Concatenating ARL Files#
Use arlmet.concat() to join several ARL files into one, and
arlmet.concat_by_time() to do it in batch across a directory. The common
reason is HYSPLIT’s input limit: a simulation accepts at most 12 meteorological
files when a single grid is used (Compilation Limits). Combining many short
files (e.g. 6-hourly) into fewer long ones (e.g. daily) keeps a long run under
that cap.
ARL files are flat streams of fixed-size records, so joining them is a
byte-level append — the same result as cat a.arl b.arl > out.arl — with no
repacking. Every record, including DIF* records and checksums, is preserved
exactly.
Joining a list of files#
Pass the input paths and an output path. By default the inputs are ordered by their earliest valid time, so the output is chronological regardless of the order you list them in.
import arlmet
arlmet.concat(
["20240101_00_hrrr", "20240101_06_hrrr", "20240101_12_hrrr"],
"20240101_hrrr",
)
concat() returns the new file opened in read mode, so you can chain straight
into analysis. Use it as a context manager (or call .close()) when you keep
the return value; ignore it if you only need the file on disk.
with arlmet.concat(paths, "20240101_hrrr") as combined:
print(combined.times)
Pass sort=False to join the files in exactly the order given, like cat.
What is validated#
Before writing, the inputs are scanned and joined only if they form one coherent
record stream. concat() raises ValueError when:
the inputs disagree on grid or vertical axis (different grids produce different record lengths, which would corrupt the stream)
the same valid time appears in more than one input (arl-met cannot read a file with duplicate times, and HYSPLIT behaviour on repeats is undefined)
a source file is empty, or the output path is also one of the inputs
Batch concatenation by time#
arlmet.concat_by_time() groups every ARL file in a directory into
time-binned chunks and concatenates each group. Each file is assigned to a bin by
its first valid time, read from the file’s index record — not parsed from the
filename — so it is robust to any naming scheme.
import arlmet
arlmet.concat_by_time(
"hrrr/", # directory to scan
"daily/", # output directory (created if missing)
freq="1D", # one output file per day
pattern="*_hrrr", # which files to read
template="{time:%Y%m%d}_hrrr", # how to name each output
)
freq is a fixed-frequency pandas offset alias giving the size of each output
chunk: "1D" is one file per day, "6h" one per six hours, and so on. Each
file is binned by its first valid time floored to this frequency, so freq
should be at least as long as any single input file’s time span.

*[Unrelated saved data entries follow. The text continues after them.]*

DFT-PBE gives LiMo$_3$S$_6$ (lithium molybdenum sulfide) (P$\bar{3}$m1) (P = 1.5 GPa) a DOS within ~0.2 eV of E$_F$ of 0.550 states/eV per atom. LAK predicts that the Ta-Nb compound TaNb$_2$ (Fmmm) has a DOS within ~0.2 eV of E$_F$ of 1.315 states/eV per atom and a mean carrier speed at the Fermi energy of 4.942 10⁵ m/s. DFT-r2SCAN gives GaB4N5 (R3m) (+1% biaxial strain in the (10-10) plane) a direction-averaged hole mass m$_h$ (harmonic mean) of 0.888 m₀, a strain-induced change in total energy of 3.261 meV/atom and a half-trace of the in-plane stress tensor (compression negative) of 7.964 GPa. DFT-HSE06 predicts that Cs$_2$TlFeF$_6$ (cesium thallium iron fluoride) (Fm$\bar{3}$m) has a highest spin moment of any atom of 4.338 Bohr magnetons. MACE-MPA-0 (machine-learned potential) predicts that CrTaS$_4$ (chromium tantalum sulfide) (Cmmm) (under uniaxial strain of -0.75% in the [010] direction) has a strain-induced change in total energy of 0.475 meV/atom and a uniaxial tensile stress (negative in compression) of -1.076 GPa. PET-OMAD-S (machine-learned potential) predicts that ZrTiNbN3 (Imm2) (-0.75% uniaxial strain along [100]) has a strain-induced change in total energy of 0.530 meV/atom and a uniaxial tensile stress (negative in compression) of -2.234 GPa. PET-OMAD-S (machine-learned potential) predicts that MgZn3O4 (P3m1) (+2% biaxial strain in the (0001) plane) has a strain-induced change in total energy of 5.930 meV/atom and a half-trace of the in-plane stress tensor (compression negative) of 3.875 GPa. HSEsol gives an atomically thin sheet of InTaPCl (+1.5% equibiaxial in-plane strain) a theoretical band gap of 0.00 eV. PBE+D3 gives an atomically thin sheet of As$_2$Se$_3$ (+2.4% equibiaxial in-plane strain) a strain-induced change in total energy of 4.384 meV/atom and a mean normal membrane stress (tension positive) of 0.639 N/m. Experiment gives unstrained AgGaO2 (3-layer polytype, R-3m) a highest zone-centre phonon of 674 cm⁻¹ (powder, Raman). PET-OMat-S+D3(BJ) (machine-learned potential) predicts that AgGaO$_2$ (silver gallium oxide) (R$\bar{3}$m) (at the lattice parameters of AgInO$_2$) (remark: without LO-TO splitting) has an ω$_{max}$(Γ) of 501 cm^-1. DFT-PBEsol predicts that the Fe-Co-Pd compound FeCo$_5$Pd$_2$ (P3m1) has a DOS within ~0.2 eV of E$_F$ of 0.893 states/eV per atom, a spin polarisation near the Fermi level of -54.52 % and a highest spin moment of any atom of 2.607 Bohr magnetons. As measured, GeS0.5Se0.5 (alloy, Pnma) has a smallest direct gap of 1.38 eV (polarised absorption and photoreflectance). GW (G0W0 from PBE) predicts that ordered GeS$_{0.5}$Se$_{0.5}$ (Pmn2$_1$) has a theoretical minimum direct energy gap of 1.450 eV. DFT-PBEsol predicts that PbAl$_2$HfO$_6$ (lead aluminum hafnium oxide) (Imm2) has a direction-averaged hole mass m$_h$ (harmonic mean) of 1.226 m₀. DFT (LDA) gives GeTaCSn (P3m1) an enthalpy of formation of 0.38 eV per atom. PBE+D3(BJ) gives Nb$_3$VS$_4$Se$_4$ (P$\bar{3}$m1) an atomic volume of 19.0 Å3/atom. DFT-PBEsol predicts that InGaAlN$_3$ (indium gallium aluminum nitride) (Cc) ((100) plane strained biaxially by -1.2%) has a lattice constant a of 9.916 Å, a unit cell dimension b of 5.590 Å, a unit cell dimension c of 5.209 Å, a density of 5.832 g/cm³, an average nearest-neighbor distance ⟨d$_{NN}$⟩ of 1.935 Å and a shortest N–neighbor distance in the first coordination shell of 1.881 Å. GFN1-xTB (tight binding) gives PbGe$_2$Si$_5$ (R3m) a theoretical band gap of 0.00 eV. DFT-PBEsol predicts that the Nb-Co-Cu compound NbCoCu (Imma) ((001) plane strained biaxially by -0.8%) has a lattice constant a of 4.641 Å, a unit cell dimension b of 4.804 Å, a unit cell dimension c of 6.812 Å, a density of 9.420 g/cm³, an average nearest-neighbor distance ⟨d$_{NN}$⟩ of 2.485 Å and a shortest Cu–neighbor distance in the first coordination shell of 2.320 Å. PET-OMat-S (machine-learned potential) gives LaAl$_7$N$_8$ (lanthanum aluminum nitride) (P4/mmm) a Voigt–Reuss–Hill shear modulus of 56.69 GPa, a Young's modulus (Voigt–Reuss–Hill average) of 151.5 GPa, a single-crystal elastic constant C11 of 366.9 GPa, a single-crystal elastic constant C12 of 5.96 GPa, a single-crystal elastic constant C13 of 99.72 GPa and a single-crystal elastic constant C33 of 246.9 GPa. DFT-PBEsol predicts that Mg$_2$ZnO$_3$ (magnesium zinc oxide) (P$\bar{3}$m1) (under uniaxial strain of +1.6% in the [0001] direction) (remark: without LO-TO splitting) has an ω$_{max}$(Γ) of 605 cm^-1. Measurements on AlSb (F-43m) find a volume of 28.86 Å³/atom (diffraction). DFT-PBE gives wurtzite AlSb an atomic volume of 30.2 Å3/atom. DFT-PBEsol gives Ba$_2$PbZrO$_6$ (barium lead zirconium oxide) (P4/mmm) an enthalpy of formation of -2.62 eV per atom. DFT-r2SCAN predicts that TiWCSi (R3m) has a DOS within ~0.2 eV of E$_F$ of 0.688 states/eV per atom and a mean carrier speed at the Fermi energy of 3.935 10⁵ m/s. DFT-r2SCAN gives the Cu-Sn compound Cu$_6$Sn$_5$ (C2/c) (+3% biaxial strain parallel to (001), zero out-of-plane strain) an average nearest-neighbor distance ⟨d$_{NN}$⟩ of 2.639 Å, a shortest Cu–neighbor distance in the first coordination shell of 2.578 Å and a distance from Cu to its farthest first-shell neighbor of 2.927 Å.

Q: What does r2SCAN+D3(BJ) give for NbReS2Se2 [P-6m2] (-2% uniaxial strain along [1-100])?
A: The volume per atom is 19.8 Å³/atom.

Task: estimate the DFT-PBE result for CdHgSeTe [R3m].
Answer: volume per atom 33.3 Å³/atom

Task: estimate the DFT-PBEsol result for Co6Pd [C2/m] (+2.4% biaxial strain in the (001) plane).
Answer: volume per atom 11.3 Å³/atom

Q: What does DFT-PBE give for LuSc3Ga2Al2O12 [R3] (+2.4% uniaxial strain along [0001])?
A: The volume per atom is 10.8 Å³/atom.

Task: estimate the PET-OMAD-S+D3(BJ) (machine-learned potential) result for BiSbSe2Te [R3m] (-1% uniaxial strain along [1-100]).
Answer: volume per atom 27.0 Å³/atom

Task: estimate the PET-OMat-S+D3(BJ) (machine-learned potential) result for monoclinic hafnium(IV) oxide [P2_1/c].
Answer: volume per atom 11.5 Å³/atom
As measured, it has a volume of 11.53 Å³/atom (diffraction).

Q: What does DFT-PBEsol give for TiGe [F-43m] (at 4 GPa)?
A: The volume per atom is 22.6 Å³/atom.

Q: What does DFT-PBEsol give for GeSiN2O [Cm] (-1.2% uniaxial strain along [001])?
A: The volume per atom is 12.7 Å³/atom.

Task: estimate the DFT (r2SCAN) result for vacancy-ordered double perovskite cesium hexabromostannate(IV) [Fm-3m].
Answer: volume per atom 36.7 Å³/atom

Q: What does MACE-MPA-0 (machine-learned potential) give for LiOsCa2O6 [Fm-3m]?
A: The volume per atom is 11.6 Å³/atom.

Task: estimate the EAM (force field) result for AlCu [P-6m2] (+2% uniaxial strain along [1-100]).
Answer: volume per atom 12.9 Å³/atom
When unstrained AlCu (C2/m) is measured, the volume is 14.03 Å³/atom (diffraction).

Task: estimate the PET-OMat-S (machine-learned potential) result for LiSbTe2 [R-3m].
Answer: volume per atom 28.8 Å³/atom

Task: estimate the optB88-vdW result for MoReS2Se2 [P3m1] (at 1.5 GPa).
Answer: volume per atom 18.8 Å³/atom

Q: What does DFT-PBEsol give for Li2Cd2NSb [R3m]?
A: The volume per atom is 18.1 Å³/atom.

Q: What does r2SCAN+D3(BJ) give for antifluorite Rb2Te [Fm-3m]?
A: The volume per atom is 50.8 Å³/atom.

Q: What does DFT-PBEsol give for cubic lead(II) zirconate [Pm-3m]?
A: The volume per atom is 14.1 Å³/atom.
Experimentally, PbZrO3 (Pbam) has a volume of 14.27 Å³/atom (100 K, diffraction).

Q: What does DFT-PBE give for hafnium indium carbide MAX phase [P6_3/mmc] (+2.4% uniaxial strain along [1-100])?
A: The volume per atom is 18.1 Å³/atom.

Task: estimate the DFT-PBE result for niobium monophosphide [P-6m2].
Answer: volume per atom 16.1 Å³/atom

Q: What does DFT (LDA) give for alpha-Ga2O3 [R-3c] (-1.5% uniaxial strain along [1-100])?
A: The volume per atom is 9.5 Å³/atom.
Experiment gives unstrained Ga2O3 (C2/m) a volume of 10.44 Å³/atom (273 K, diffraction).

Task: estimate the DFT-PBEsol result for AuAg2Cu2In7 [P2] (at 2 GPa).
Answer: volume per atom 19.4 Å³/atom

Task: estimate the DFT-PBEsol result for Sn2Ge3Si3 [R3m].
Answer: volume per atom 24.4 Å³/atom

Q: What does PET-OMAD-S (machine-learned potential) give for ScInGa2O6 [R3]?
A: The volume per atom is 10.8 Å³/atom.

Task: estimate the DFT-PBE result for Pr5Co19B6 [P6/mmm].
Answer: volume per atom 12.6 Å³/atom
In experiments on it, the volume is 12.56 Å³/atom (diffraction).

Task: estimate the PW91 result for TaNbW2 [F-43m] (at 6 GPa).
Answer: volume per atom 16.5 Å³/atom

Task: estimate the DFT-PBEsol result for ZrNb2MoN4 [P2/m].
Answer: volume per atom 10.7 Å³/atom

Q: What does DFT (LDA) give for LaMn2Ge2 [I4/mmm] (-1.5% biaxial strain in the (001) plane)?
A: The volume per atom is 16.8 Å³/atom.

Task: estimate the MACE-MPA-0 (machine-learned potential) result for Ag2Ga3 [P-3m1].
Answer: volume per atom 19.6 Å³/atom

Task: estimate the SevenNet-l3i5+D3(BJ) (machine-learned potential) result for Cd2SSe [R3m] (-1% biaxial strain in the (0001) plane).
Answer: volume per atom 26.7 Å³/atom

Q: What does DFT-PBE give for LiAlO2 [Cmmm]?
A: The volume per atom is 10.7 Å³/atom.
Measurements on LiAlO2 (P41212) find a volume of 10.43 Å³/atom (345 K, diffraction).

Task: estimate the DFT (r2SCAN) result for anti-CdI2-type disilver oxide (+4.5% biaxial strain in the (0001) plane).
Answer: volume per atom 14.7 Å³/atom
Experimentally, unstrained Ag2O (Pn-3m) has a volume of 17.50 Å³/atom (diffraction).

Q: What does PET-OMAD-S (machine-learned potential) give for strontium zirconium trioxide [Amm2]?
A: The volume per atom is 14.1 Å³/atom.
Experiment gives SrZrO3 (Pnma) a volume of 13.79 Å³/atom (diffraction).

Q: What does DFT-PBEsol give for YbAu2In [Fm-3m] (remark: doubtful)?
A: The volume per atom is 19.9 Å³/atom.
As measured, it has a volume of 20.18 Å³/atom (diffraction).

template is a str.format string for the output filenames, given the bin
start time as time (a pandas.Timestamp). concat_by_time()
returns the list of written paths, in time order.
Limit the range with time_range to skip files whose first valid time falls
outside an inclusive (start, end) window:
arlmet.concat_by_time(
"hrrr/",
"daily/",
freq="1D",
pattern="*_hrrr",
template="{time:%Y%m%d}_hrrr",
time_range=("2024-01-01", "2024-01-31 23:00"),
)
Limitations#
Concatenated files must share one grid and one vertical axis.
Valid times must not repeat across the inputs of a single output file.
concat_by_timebins each file by its first valid time, sofreqshould be no shorter than a single input file’s span (e.g. usefreq="1D"for 6-hourly inputs, notfreq="1h").patternshould match only ARL files; a matched file that cannot be read as ARL raisesValueError.